◆ **Document text**:
============

Local 1005 wants intervenor status to put before the court the admissions of price fixing and manipulating the Canadian steel market by closing down two Hamilton steel mills in 2009. The admissions are contained in an Ernst & Young document that US Steel has submitted to the court in its own defence. US Steel contends that it did not break its commitments made under the Investment Canada Act. In the document, Ernst & Young argue that the company’s price rigging and manipulation of the Canadian market provide a “net benefit” to Canada.

 

But the union wants the court to focus on the admissions of price fixing and manipulating the market, which are criminal acts no matter who benefitted, and should be dealt with by the court as such.

 

In fact, while the two Hamilton mills were being closed and hundreds laid off, US Steel was opening two new mills in the US where labour ‑ including unionized labour ‑ is cheaper and municipal taxes are often waived for new capital investment. In fact the beneficiary was US Steel: what a surprise.

 

The Investment Canada Act

 

The sale of the former Stelco to US Steel was widely protested by those concerned with Canadian sovereignty and independence. The transaction marked the closure of the last Canadian owned steel company, decimating any hope of a Canadian industrial strategy, and leaving workers at the mercy of powerful transnational corporations and their global institutions and governments.

 

Labour in particular was concerned that US Steel would close the Hamilton operation and move production and jobs to the US ‑ a concern that grew with the economic meltdown.

 

The Harper government responded with the Investment Canada Act, which it said protected Canada’s interests and guaranteed jobs and production levels for at least three years. Thin on details, the signed agreement between US Steel and the government was never made public.

 

But US Steel began laying off steelworkers and cutting back production shortly after the deal was signed, citing the global economic crisis as justification for flouting their legal obligations. The Harper government refused to act, and kept the terms of the deal secret to prevent others from taking action. Meanwhile US Steel (like others in the steel and mining sectors) has been pressing its unionized workforce to make deep wage and benefit concessions, and most significantly, to give up their defined benefit (DB) pension plans.

 

Busting unions and pension plans

 

The Hilton Works in Hamilton, with 900 hourly employees still working, and 9,000 pensioners dependent on the DB pension plan, was the last Local union to come to the bargaining table. Local 1005′s efforts to achieve a joint bargaining strategy with the Lake Erie Works fell through last year, when early bargaining resulted in a two-tier pension plan for the unionized workers and new hires at Nanticoke. The new hires will get a defined contribution pension ‑ essentially a savings plan that is fully exposed to market conditions like the crash of 2008. Within 20 years the DB pension will be an artifact, and the well‑paid, indexed pension plans won over a century of struggle will be gone.

============

◆ **What this exercise asks**:
1) According to the article on US Steel and Local 1005, how many pensioners depend on the defined benefit pension plan at the Hilton Works in Hamilton?
2) Explain, in one to three sentences, why Local 1005 is seeking intervenor status, as set out in the article on US Steel and Local 1005.

◆ **Input data**:
============

With DFT-LDA, we obtain for orthorhombic Sn4SSe2Te (No. 47) a highest zone-centre vibration of the computed cell of 168.3 cm⁻¹. Calculations on trigonal K5NaSb2 (No. 156) with PET-OMAD-S (machine-learned potential) yield a highest zone-centre vibration of the computed cell of 148.8 cm⁻¹ and an energy of mixing from Na3Sb and K3Sb in the P63/mmc structure of 18.62 meV/atom. Calculations on monoclinic Ca2Br3Cl (No. 6) with PET-OMat-S (machine-learned potential) yield a highest zone-centre vibration of the computed cell of 210.2 cm⁻¹. With PBE+D3(BJ), we obtain for In2SeTe (Cm) a highest zone-centre vibration of the computed cell of 207.4 cm⁻¹. With SevenNet-0 (machine-learned potential), we obtain for orthorhombic Hf2Nb3CN4 (No. 71) a highest zone-centre vibration of the computed cell of 532.2 cm⁻¹. With GFN1-xTB (tight binding), we obtain for luzonite-type AlGa3As4 a highest zone-centre vibration of the computed cell of 313.6 cm⁻¹ and an energy of mixing from GaAs and AlAs in the F-43m structure of -22.52 meV/atom. With DFT-LDA, we obtain for zinc-blende SiGe a highest zone-centre vibration of the computed cell of 414.3 cm⁻¹ and an energy of mixing from Ge and Si in the Fd-3m structure of 21.83 meV/atom. Calculations on orthorhombic K2LiP (No. 63) with DFT-LDA yield a highest zone-centre vibration of the computed cell of 551.8 cm⁻¹. Calculations on rhombohedral ScBi2AlO6 (No. 146) with DFT (PBE) yield a highest zone-centre vibration of the computed cell of 575.3 cm⁻¹. With r2SCAN meta-GGA, we obtain for monoclinic InAlPSb (No. 6) a highest zone-centre vibration of the computed cell of 373.9 cm⁻¹. Calculations on cubic Be4TeSe3 (No. 215) with DFT (PBEsol) yield a highest zone-centre vibration of the computed cell of 618.0 cm⁻¹ and an energy of mixing from BeTe and BeSe in the F-43m structure of 30.44 meV/atom. With PET-OMat-S+D3(BJ) (machine-learned potential), we obtain for orthorhombic BiAsS2I2 (No. 26) a highest zone-centre vibration of the computed cell of 350.5 cm⁻¹.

============

◆ **List of solutions**:
1) 9,000 pensioners.

2) Local 1005 wants to put before the court the admissions of price fixing and manipulation of the Canadian steel market contained in an Ernst & Young document that US Steel submitted in its own defence. The union wants the court to focus on these admissions and deal with them as criminal acts, no matter who benefitted.